» ASSIGNED TASK A
In the Bio.PDB hetero-residue question below, list the three items of the tuple that residue.id returns, in the order given.
» ASSIGNED TASK B
In the Bio.PDB hetero-residue question below, what is the first residue in the coordinates section of 4MDH chain B?

How does Bio.PDB identify hetero-residues?

Question

I'm wondering how Bio.PDB identifies a residue as a hetero-residue. I know that the residue.id method returns a tuple in which the first item is the hetero flag, the second one is the residue identifier (number) and the third one is the insertion code.

But how does the internal code decide what to put in the hetero flag field? Does it check whether the atoms in the residue are HETATM records vs. ATOM records?

Or does it check the atom names in each residue and compare it to some set of hetero-atoms?

The reason I ask is because in 4MDH chain B, the first residue in the coordinates section is ACE (acetyl). It has only C and O atoms, and the PDB file lists it as a HETATM. But when the residue.id for this residue is (' ', 0, ' ').

» GIVEN ENTRIES

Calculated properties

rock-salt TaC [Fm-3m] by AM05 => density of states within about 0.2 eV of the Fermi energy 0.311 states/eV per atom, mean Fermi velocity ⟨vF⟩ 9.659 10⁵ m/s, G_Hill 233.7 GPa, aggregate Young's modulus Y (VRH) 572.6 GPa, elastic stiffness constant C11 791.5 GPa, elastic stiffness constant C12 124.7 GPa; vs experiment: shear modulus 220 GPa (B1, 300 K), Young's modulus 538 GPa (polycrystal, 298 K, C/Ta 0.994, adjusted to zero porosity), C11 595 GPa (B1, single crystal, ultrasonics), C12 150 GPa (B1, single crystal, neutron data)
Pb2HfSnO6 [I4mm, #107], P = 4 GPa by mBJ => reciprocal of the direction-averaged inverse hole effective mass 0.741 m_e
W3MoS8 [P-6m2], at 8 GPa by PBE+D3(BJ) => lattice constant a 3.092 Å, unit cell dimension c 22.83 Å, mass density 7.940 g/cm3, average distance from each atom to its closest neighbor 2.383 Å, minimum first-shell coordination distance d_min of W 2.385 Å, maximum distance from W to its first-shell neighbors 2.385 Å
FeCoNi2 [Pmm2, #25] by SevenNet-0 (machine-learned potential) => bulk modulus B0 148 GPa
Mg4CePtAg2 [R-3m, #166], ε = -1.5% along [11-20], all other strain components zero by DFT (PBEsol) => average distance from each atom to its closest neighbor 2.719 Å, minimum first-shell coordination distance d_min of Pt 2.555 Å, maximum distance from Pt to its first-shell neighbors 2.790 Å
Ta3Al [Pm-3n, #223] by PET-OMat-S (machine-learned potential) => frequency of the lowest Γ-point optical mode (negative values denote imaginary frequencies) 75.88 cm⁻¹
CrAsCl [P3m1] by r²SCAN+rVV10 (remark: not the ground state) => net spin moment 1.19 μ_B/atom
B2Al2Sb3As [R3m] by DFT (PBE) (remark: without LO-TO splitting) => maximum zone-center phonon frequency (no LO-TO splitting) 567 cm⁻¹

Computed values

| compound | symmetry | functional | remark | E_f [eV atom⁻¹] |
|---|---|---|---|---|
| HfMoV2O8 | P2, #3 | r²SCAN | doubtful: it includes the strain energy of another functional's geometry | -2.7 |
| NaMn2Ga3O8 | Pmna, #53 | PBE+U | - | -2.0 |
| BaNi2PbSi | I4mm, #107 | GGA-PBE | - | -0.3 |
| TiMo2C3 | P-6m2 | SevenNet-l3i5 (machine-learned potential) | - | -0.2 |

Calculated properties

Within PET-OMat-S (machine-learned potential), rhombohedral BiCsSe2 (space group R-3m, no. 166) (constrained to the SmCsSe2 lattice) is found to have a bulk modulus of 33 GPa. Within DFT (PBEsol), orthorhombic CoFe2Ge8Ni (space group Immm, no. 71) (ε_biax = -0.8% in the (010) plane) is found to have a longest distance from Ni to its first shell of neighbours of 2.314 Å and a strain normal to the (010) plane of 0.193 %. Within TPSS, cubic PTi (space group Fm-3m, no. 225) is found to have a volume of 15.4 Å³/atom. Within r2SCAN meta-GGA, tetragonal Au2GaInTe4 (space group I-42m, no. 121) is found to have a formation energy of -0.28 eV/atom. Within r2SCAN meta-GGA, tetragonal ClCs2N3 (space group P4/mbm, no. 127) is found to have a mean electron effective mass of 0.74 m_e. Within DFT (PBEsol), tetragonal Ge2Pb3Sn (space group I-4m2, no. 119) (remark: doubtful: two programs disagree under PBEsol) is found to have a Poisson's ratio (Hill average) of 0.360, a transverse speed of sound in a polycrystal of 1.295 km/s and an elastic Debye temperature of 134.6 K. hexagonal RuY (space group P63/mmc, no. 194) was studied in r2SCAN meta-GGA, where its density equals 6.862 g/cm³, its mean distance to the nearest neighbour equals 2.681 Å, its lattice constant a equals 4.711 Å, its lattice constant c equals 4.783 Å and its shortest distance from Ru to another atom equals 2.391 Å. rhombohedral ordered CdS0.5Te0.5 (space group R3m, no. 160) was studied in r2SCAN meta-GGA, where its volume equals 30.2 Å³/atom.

...

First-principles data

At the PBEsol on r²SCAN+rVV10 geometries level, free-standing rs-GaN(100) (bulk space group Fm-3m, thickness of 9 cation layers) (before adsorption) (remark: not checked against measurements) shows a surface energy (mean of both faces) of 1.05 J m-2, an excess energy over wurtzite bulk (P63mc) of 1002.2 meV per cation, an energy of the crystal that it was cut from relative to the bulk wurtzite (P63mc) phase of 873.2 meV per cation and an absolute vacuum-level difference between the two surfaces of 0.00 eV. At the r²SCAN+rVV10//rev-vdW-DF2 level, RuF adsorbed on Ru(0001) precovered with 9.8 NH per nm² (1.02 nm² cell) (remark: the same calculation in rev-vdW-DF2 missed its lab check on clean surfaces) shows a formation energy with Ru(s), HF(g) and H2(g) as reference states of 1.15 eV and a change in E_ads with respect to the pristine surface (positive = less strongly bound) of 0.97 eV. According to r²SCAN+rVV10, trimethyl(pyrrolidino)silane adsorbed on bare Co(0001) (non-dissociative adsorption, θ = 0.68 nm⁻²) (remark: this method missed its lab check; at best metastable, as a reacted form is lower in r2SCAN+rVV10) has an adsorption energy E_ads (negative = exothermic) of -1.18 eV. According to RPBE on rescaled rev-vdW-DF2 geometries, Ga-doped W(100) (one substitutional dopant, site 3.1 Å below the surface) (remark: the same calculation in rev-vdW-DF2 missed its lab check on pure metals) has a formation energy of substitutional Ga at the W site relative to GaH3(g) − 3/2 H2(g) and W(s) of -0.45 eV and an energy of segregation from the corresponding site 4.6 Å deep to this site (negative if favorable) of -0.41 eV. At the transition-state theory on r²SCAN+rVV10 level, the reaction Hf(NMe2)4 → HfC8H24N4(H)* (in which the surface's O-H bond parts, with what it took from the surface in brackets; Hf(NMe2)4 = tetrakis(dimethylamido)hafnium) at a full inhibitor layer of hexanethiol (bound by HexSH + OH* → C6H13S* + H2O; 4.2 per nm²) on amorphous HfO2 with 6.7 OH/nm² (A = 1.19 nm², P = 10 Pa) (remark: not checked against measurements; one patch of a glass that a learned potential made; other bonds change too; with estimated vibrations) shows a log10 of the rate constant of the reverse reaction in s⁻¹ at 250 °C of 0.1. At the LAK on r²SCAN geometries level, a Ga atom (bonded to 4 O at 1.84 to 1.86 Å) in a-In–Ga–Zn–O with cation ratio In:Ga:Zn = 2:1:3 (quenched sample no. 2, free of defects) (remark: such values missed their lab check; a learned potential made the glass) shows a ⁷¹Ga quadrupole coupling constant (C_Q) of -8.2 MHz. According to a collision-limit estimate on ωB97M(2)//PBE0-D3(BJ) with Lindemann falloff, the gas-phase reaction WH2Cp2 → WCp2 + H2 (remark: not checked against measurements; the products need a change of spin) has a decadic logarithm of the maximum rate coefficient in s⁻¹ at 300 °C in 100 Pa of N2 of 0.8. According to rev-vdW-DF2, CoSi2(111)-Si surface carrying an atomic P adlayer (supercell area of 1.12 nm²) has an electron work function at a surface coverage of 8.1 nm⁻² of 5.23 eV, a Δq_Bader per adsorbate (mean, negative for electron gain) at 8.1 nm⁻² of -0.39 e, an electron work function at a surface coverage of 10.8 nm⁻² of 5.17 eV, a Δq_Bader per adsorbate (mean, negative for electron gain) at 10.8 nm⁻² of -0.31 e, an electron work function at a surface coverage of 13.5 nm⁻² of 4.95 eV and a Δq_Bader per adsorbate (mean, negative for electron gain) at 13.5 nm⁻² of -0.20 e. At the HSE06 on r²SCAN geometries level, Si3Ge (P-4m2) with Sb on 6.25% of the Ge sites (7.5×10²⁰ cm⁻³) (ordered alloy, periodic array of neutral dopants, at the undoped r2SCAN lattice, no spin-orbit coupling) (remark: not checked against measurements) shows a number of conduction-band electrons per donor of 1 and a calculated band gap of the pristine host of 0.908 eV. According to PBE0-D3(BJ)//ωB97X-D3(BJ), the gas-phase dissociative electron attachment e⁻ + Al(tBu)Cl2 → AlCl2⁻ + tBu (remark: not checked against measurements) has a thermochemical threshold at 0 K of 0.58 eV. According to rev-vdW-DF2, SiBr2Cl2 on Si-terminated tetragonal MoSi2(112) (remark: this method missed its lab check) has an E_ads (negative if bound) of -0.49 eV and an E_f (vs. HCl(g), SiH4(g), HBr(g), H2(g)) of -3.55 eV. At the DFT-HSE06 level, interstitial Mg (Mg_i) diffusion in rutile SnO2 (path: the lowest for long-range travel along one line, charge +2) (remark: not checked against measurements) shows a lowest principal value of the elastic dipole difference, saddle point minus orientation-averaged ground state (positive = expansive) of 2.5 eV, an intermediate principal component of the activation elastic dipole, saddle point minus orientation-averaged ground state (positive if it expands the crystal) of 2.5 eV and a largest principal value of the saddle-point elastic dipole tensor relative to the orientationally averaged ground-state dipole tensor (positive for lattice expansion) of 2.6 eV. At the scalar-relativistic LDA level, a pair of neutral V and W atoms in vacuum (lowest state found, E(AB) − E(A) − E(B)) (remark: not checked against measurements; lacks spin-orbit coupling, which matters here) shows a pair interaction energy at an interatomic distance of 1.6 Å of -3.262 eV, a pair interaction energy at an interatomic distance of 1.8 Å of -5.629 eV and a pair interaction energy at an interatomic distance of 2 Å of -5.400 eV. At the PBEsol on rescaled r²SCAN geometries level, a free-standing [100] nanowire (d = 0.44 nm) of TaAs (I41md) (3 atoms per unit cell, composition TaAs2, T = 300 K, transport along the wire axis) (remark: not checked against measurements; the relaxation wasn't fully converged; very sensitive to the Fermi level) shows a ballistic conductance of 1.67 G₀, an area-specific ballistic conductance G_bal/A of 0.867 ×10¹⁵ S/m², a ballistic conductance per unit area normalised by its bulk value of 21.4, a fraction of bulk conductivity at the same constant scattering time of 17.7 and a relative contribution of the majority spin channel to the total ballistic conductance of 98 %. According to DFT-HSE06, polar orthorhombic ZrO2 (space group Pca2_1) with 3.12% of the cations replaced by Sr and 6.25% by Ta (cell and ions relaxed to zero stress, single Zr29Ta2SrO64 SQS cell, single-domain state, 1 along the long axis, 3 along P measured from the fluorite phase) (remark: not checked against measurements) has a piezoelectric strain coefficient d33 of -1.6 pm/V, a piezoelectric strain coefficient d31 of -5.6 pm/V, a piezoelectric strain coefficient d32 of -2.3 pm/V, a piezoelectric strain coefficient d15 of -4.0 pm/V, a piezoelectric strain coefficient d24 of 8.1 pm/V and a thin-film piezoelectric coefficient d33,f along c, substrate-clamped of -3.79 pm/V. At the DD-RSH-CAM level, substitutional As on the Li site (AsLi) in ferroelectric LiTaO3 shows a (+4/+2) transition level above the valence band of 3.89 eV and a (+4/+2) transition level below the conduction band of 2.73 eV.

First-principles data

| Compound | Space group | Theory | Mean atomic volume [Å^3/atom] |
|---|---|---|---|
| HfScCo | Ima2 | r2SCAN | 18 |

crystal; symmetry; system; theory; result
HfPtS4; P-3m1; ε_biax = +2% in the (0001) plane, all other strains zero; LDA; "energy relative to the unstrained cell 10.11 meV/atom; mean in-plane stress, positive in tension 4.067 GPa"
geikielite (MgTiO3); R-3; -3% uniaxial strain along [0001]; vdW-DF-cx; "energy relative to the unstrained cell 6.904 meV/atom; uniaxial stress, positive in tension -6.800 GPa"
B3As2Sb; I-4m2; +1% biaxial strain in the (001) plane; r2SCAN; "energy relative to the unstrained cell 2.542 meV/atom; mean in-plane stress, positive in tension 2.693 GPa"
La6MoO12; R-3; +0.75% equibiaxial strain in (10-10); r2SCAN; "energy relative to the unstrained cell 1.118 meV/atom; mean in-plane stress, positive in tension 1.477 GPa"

» RESULT A
1. The hetero flag
2. The residue identifier (number)
3. The insertion code

» RESULT B
ACE (acetyl).